IF GRAVEL ACCENTED WITH A FEW LONELY CACTI and a cow skull is all that comes to mind when you think of a dry garden, it’s time to update this dusty Old West vision. Drought across the western U.S. and widespread interest in gardening more sustainably, with less water, are inspiring a renewed appreciation of dry gardens. These are, quite simply, gardens that thrive on rainfall alone or an occasional deep watering but can do without regular irrigation.
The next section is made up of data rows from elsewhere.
Predictions of a model fitted to DFT for known or invented materials (not calculations):

[ML-r2SCAN with HSE06's shift] a-Si22.3Y9.7Al5.2O54.7N8.2 (remark: a learned potential made the glass; this method failed a lab check): predicted optical band gap Eg from the Tauc plot = 5.6 eV
[ML-r2SCAN with HSE06's shift] a-(Hf0.59Zr0.32Ti0.09)O2 (remark: a learned potential made the glass; this method failed a lab check): predicted optical band gap Eg from the Tauc plot = 4.5 eV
Approximate values from a learned model for materials that may not exist (not first-principles results):

[ML-r2SCAN] HfMoIr6 (P4/mmm): modulus of rigidity = 212 GPa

Estimates, from a fitted model

# ML-estimated highest Γ-point phonon frequency [THz]; ML-estimated volume per atom [Å³ per atom]; ML-estimated Debye temperature [K]
V<sub>2</sub>As<sub>0.87</sub>O<sub>0.13</sub>C | 20.6, 11.6, 557
Si<sub>3</sub>OF<sub>2</sub> | 25.1, 16.1, 401
Cs<sub>3</sub>BO<sub>3</sub> | 33.7, 23, 156
GaSrGeH | 34.3, 19.6, 334
Gd<sub>0.3</sub>Ce<sub>0.7</sub>B<sub>4</sub> | 33.7, 10.6, 640
Ti<sub>6</sub>Cd<sub>4</sub>Br<sub>6</sub>O<sub>13</sub> | 22.4, 16.6, 274
InY<sub>2</sub>Ge<sub>2</sub> | 6.98, 22, 261
RhFe<sub>3</sub>Se<sub>7</sub> | 8.23, 18.1, 275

| Formula | Symmetry | System | Method | Remark | Result |
|---|---|---|---|---|---|
| TlAgSnF6 | P312 | - | ML-r²SCAN | - | estimated energy gap 3.25 eV |
| NFO | #74 | - | ML-r2SCAN+U | without LO-TO splitting | highest-frequency Γ mode without LO–TO splitting 690 cm-1 |
| GaAl(PO4)2 | #5 | - | ML-r²SCAN | - | mh 6.4 mₑ |
| K2ZnPt2O6 | #12 | - | ML-r²SCAN | - | mh 4.1 mₑ |
| Rh3Hf electrode on amorphous zirconia | - | - | ML-r²SCAN | a learned potential made the glass | rigid work of separation 2.61 J/m² |
| cubic Laves phase NdMg2 | - | (311) surface | ML-r²SCAN | - | work function Φ 3.32 eV |
| amorphous As22Ge39Sb20Se19 | - | - | ML-r2SCAN with HSE06's shift | a learned potential made the glass; this method failed a lab check | estimated Tauc gap 0.39 eV |
| CsCrZrS4 | #6 | - | ML-r²SCAN | - | electron band mass 1.05 mₑ |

Dry gardens can be surprisingly lush, layered with plants adapted to sparse rainfall, tolerant of periods of drought, and stoic in harsh conditions that make thirstier plants shrivel their toes and droop in protest.
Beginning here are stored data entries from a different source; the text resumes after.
Estimates, from a fitted model

Each compound, then its ML-estimated thermal conductivity [W/(m K)]
CaFe4P12: 9.2
Tb0.3La0.7Co2As2: 10.2
In3 La2 Rb5 Se10: 0.68
As2 S1 Te2: 1.03
BaIn2GeS6 (R3): 0.84
Ho1 In2 Ni2: 28.6
Al5 In3 O12: 8.9
Pt17 Te15: 32.6
Ge3ICl6Br: 0.69
Cs2 Ni1 Se2: 0.82
TlO: 1.95
Ag1 As4 Rb3 Se8: 0.51
K1 Sb1 Te2: 0.80
Sb1 Si1 Y1: 15.9
Ba3Au4Sb4: 1.46
Dy1 Na1 Se2: 2.61
Cs1 O3 Ta1: 3.24
Lu2 Se7 Sn2: 0.92
K1.85Rb0.15TiS3: 1.19
Lu5 O12 Yb3: 4.82
AgCr1.75Sn0.25Te4: 1.50
B3 Ba1 Sb5 Zn2: 3.73
Fe1 K1 Mg1: 12.9
Ho3Al5O12: 9.3
Cd3 Ir1: 18.9
Ga1 N2 Pr1: 5.4
BaGeS3: 1.07
As1 Sr1 (Pbca): 1.88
Estimates, from a fitted model

# ML-estimated forbidden gap [eV]; ML-estimated enthalpy of formation [eV per atom]; ML-estimated Debye characteristic temperature [K]; ML-estimated thermal conductivity [W/(m K)]; ML-estimated atomic volume [Å³]
Ga0.83Te2AgIn0.17 1.24 -0.31 176 1.1 30.2
SnHg6P4F6 1.84 -1.14 166 1.0 19.31
Ag3SBr0.7I0.3 1.04 -0.23 140 0.24 22.4
RbNi3P3O11 4.31 -2.17 526 3.7 12.00
Ba0.2Mg1.8GeS4 3.04 -1.23 337 1.5 21.7
BrClSSe 2.41 -0.22 133 0.9 28.9
K4PdAs2S8 1.73 -0.82 211 1.1 26.5
InBi2Te4Cl 0.61 -0.39 157 0.51 32.0
SbTe0.94V0.06Rh 0.42 -0.53 292 5.0 21.8
HfLi3(TeI3)2 1.64 -1.06 137 0.49 33.3
AlCd2AgS4 2.56 -0.82 237 1.2 22.9
Sm2CsCuS4 1.90 -1.88 250 1.1 25.3
Cu0.18Be0.82Sb2S4 1.32 -0.48 234 1.2 22.4
Sc0.7ErFe0.3O3 2.66 -3.58 484 2.8 11.88
InP2 0.95 -0.23 295 4.2 21.1
NiS2Cl 1.19 -0.52 261 4.3 19.57
Lu2SiSeO4 3.53 -3.27 353 2.5 13.79
Pd0.6Pb0.4Se2 0.72 -0.30 177 2.1 23.5
Pb0.9Ag0.1Se 0.39 -0.47 159 0.57 28.0
K1.4Tl0.6Te 1.94 -0.89 125 0.78 40.2
Er0.99Gd0.01Br3 4.95 -2.17 140 1.1 34.1
ZrTeO 1.23 -2.36 253 4.7 20.5
Cd0.95Mg0.05Cr2S4 1.61 -0.91 307 4.2 19.08
P0.9O0.1 1.51 -0.22 305 4.4 20.8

“Your garden should not die when the power or water is shut off,” says Phoenix landscape architect Steve Martino. Using dry-adapted native plants is key to creating a garden that isn’t tethered to the hose, but you can’t just plant them and walk away. Even tough natives need some TLC when they’re getting established. To ensure their success, follow these guidelines when making your dry garden.

Spineless prickly pear, zexmenia and Texas sacahuista

Contrasting forms break up the masses of fine texture dry gardens are prone to, as in this combo of spineless prickly pear (Opuntia ellisana), zexmenia (Wedelia acapulcensis var. hispida) and Texas sacahuista (Nolina texana).

Match plants to place

Being “native” does not necessarily make a plant suitable for a dry garden; seek out natives from your region that require good drainage or grow naturally on dry, rocky slopes, and that prefer the same sun or shade conditions as your garden offers. If your yard is consistently moist, forget about making a dry garden except in containers. Plant needs must match the site. Minor soil amendments can be useful, however. If your soil contains a lot of clay, add compost and decomposed granite to loosen soil and give your plants better drainage.
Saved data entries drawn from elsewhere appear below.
glassy W0.69In0.17Ga0.09Zn0.05O2.51 / ML-DFT-r2SCAN (remark: a learned potential made the glass) / static dielectric constant 10
glassy Ga21In17S19Si43 / ML-DFT-r2SCAN (remark: a learned potential made the glass) / static dielectric constant 19
glassy Al0.55Y0.45O1.5 / ML-DFT-r2SCAN (remark: a learned potential made the glass) / static dielectric constant 13
glassy Si0.75Al0.2Ca0.05O1.85 / ML-DFT-r2SCAN (remark: a learned potential made the glass) / static dielectric constant 4.7
glassy H0.45N0.22B0.2C0.13 (1.651 g/cc) / ML-DFT-r2SCAN (remark: a learned potential made the glass) / static dielectric constant 4.4
glassy Ge9Se80Te11 / ML-DFT-r2SCAN (remark: a learned potential made the glass) / static dielectric constant 11
amorphous Hf41La30Al29 oxide / ML-DFT-r2SCAN (remark: a learned potential made the glass) / static dielectric constant 18
amorphous P65Sn17Ge11Al7 oxide / ML-DFT-r2SCAN (remark: a learned potential made the glass) / static dielectric constant 6.2
amorphous As24Sb27Te49 / ML-DFT-r2SCAN (remark: a learned potential made the glass) / static dielectric constant 37
glassy Zr0.31Al0.29Ti0.23Si0.17O1.855 / ML-DFT-r2SCAN (remark: a learned potential made the glass) / static dielectric constant 15
glassy Si0.41B0.24Al0.18La0.17OxNy (N/(N+O) = 0.1) / ML-DFT-r2SCAN (remark: a learned potential made the glass) / static dielectric constant 8
glassy Sr0.9Y0.1O1.05 / ML-DFT-r2SCAN (remark: a learned potential made the glass) / static dielectric constant 14
glassy Al0.81La0.19O1.5 / ML-DFT-r2SCAN (remark: a learned potential made the glass) / static dielectric constant 12
amorphous W30H46C18O6 at 2.348 g/cm³ / ML-DFT-r2SCAN (remark: a learned potential made the glass) / static dielectric constant 13
glassy Hf0.41Al0.33Si0.26O1.835 / ML-DFT-r2SCAN (remark: a learned potential made the glass) / static dielectric constant 11
amorphous In9Se69Te22 / ML-DFT-r2SCAN (remark: a learned potential made the glass) / static dielectric constant 18
glassy Si0.9Hf0.1OxNy (N/(N+O) = 0.43) / ML-DFT-r2SCAN (remark: a learned potential made the glass) / static dielectric constant 6.9
glassy Ta0.51Al0.29Hf0.2O2.11 / ML-DFT-r2SCAN (remark: a learned potential made the glass) / static dielectric constant 15
glassy Zr0.41Si0.31Hf0.18Ba0.1OxNy (N/(N+O) = 0.25) / ML-DFT-r2SCAN (remark: a learned potential made the glass) / static dielectric constant 17
amorphous Sr11Ge6Se83 / ML-DFT-r2SCAN (remark: a learned potential made the glass) / static dielectric constant 11
glassy Si0.85Hf0.15OxNy (N/(N+O) = 0.53) / ML-DFT-r2SCAN (remark: a learned potential made the glass) / static dielectric constant 8
amorphous Ta96Ti4 oxide / ML-DFT-r2SCAN (remark: a learned potential made the glass) / static dielectric constant 20
amorphous Mo59Zr41 oxide / ML-DFT-r2SCAN (remark: a learned potential made the glass) / static dielectric constant 15
glassy In0.41Al0.33Sn0.17Zn0.09O1.54 / ML-DFT-r2SCAN (remark: a learned potential made the glass) / static dielectric constant 13
amorphous Se40Si38W22 oxide / ML-DFT-r2SCAN (remark: a learned potential made the glass) / static dielectric constant 7.4
glassy In0.41Sn0.31Mg0.19Ga0.09O1.56 / ML-DFT-r2SCAN (remark: a learned potential made the glass) / static dielectric constant 15
glassy Ge21S7Se65Te7 / ML-DFT-r2SCAN (remark: a learned potential made the glass) / static dielectric constant 9
amorphous Ge34In9Te57 / ML-DFT-r2SCAN (remark: a learned potential made the glass) / static dielectric constant 28
amorphous H41Ga24Si15O20 at 2.254 g/cm³ / ML-DFT-r2SCAN (remark: a learned potential made the glass) / static dielectric constant 11
glassy Ge57Se9Si12Te22 / ML-DFT-r2SCAN (remark: a learned potential made the glass) / static dielectric constant 21
glassy Ti0.7Sr0.19Y0.11O1.755 / ML-DFT-r2SCAN (remark: a learned potential made the glass) / static dielectric constant 23
glassy Si0.53Te0.42Zr0.05O2 / ML-DFT-r2SCAN (remark: a learned potential made the glass) / static dielectric constant 9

Plant on berms or in basins

Dry-loving plants can be susceptible to rot during periods of heavy rain if they lack sharp drainage such as they’d enjoy on a slope or in rocky soil. To keep their crowns dry, try planting on berms built up with gravelly soil. Shape a berm so that it curves in a gentle arc, and merge it with the larger garden in order to avoid the “burial mound” look of a berm plopped in the middle of a lawn. In drier climates, where rot is seldom a concern but thirst is, harness rainwater by planting in broad, shallow basins. Such basins collect rainwater, preventing it from simply running off the surface and allowing it to soak deeply into the soil, nourishing plants’ roots.

Know when to plant

Plant shrubs and trees in autumn rather than in spring. They can grow their roots all fall and winter (in mild climates) without the stress of summer heat and drought. By the time warmer weather does roll around, they’ll be primed to put on new top growth.

Most native perennials can be planted in fall too. Some, however, like blackfoot daisy (Melampodium leucanthum), dislike winter moisture and may rot if they aren’t well-established. Plant these in spring. Of course, climate varies considerably across the country, so follow appropriate planting instructions for your region and your particular plants.

Desert willow

Trees don’t have to be huge to provide water-conserving shade for smaller plants. Although airy, desert willow (Chilopsis linearis) casts a bit of light shade, plus it flowers beautifully.

Water regularly to establish

A common mistake in dry gardening is thinking you can plant it and forget it. But even the most xeric – i.e., dry-loving – plant needs regular water to get established. Horticulturist Julie Marcus agrees. “I’ve heard people say [after losing a plant], ‘I thought that was supposed to be one of those zero plants.’ But it has to be established before it can be xeric.” She advises watering trees and shrubs regularly for the first two years after planting; perennials for one year. Over time, lessen the frequency of irrigation, giving an occasional deep soaking only during unusually hot, dry periods. In dry-summer, wet-winter Mediterranean climates like the West Coast, established natives prefer to receive moisture during winter, not summer.

Finish with mulch

Bare soil dries out quickly, stressing plants. Give your dry garden a leg up by mulching to preserve soil moisture. An inch of mineral mulch or one to two inches of wood mulch keeps soil cooler and roots moist. Mineral mulches like decomposed granite and pea gravel look best in sunny gardens that don’t get a lot of leaf litter, and they helpfully drain moisture away from the rot-prone crowns of certain plants. However, gravel is a perfect nursery for weed seeds, so regular weeding is essential. For dry shade gardens, pecan shell mulch looks natural and suppresses weeds too.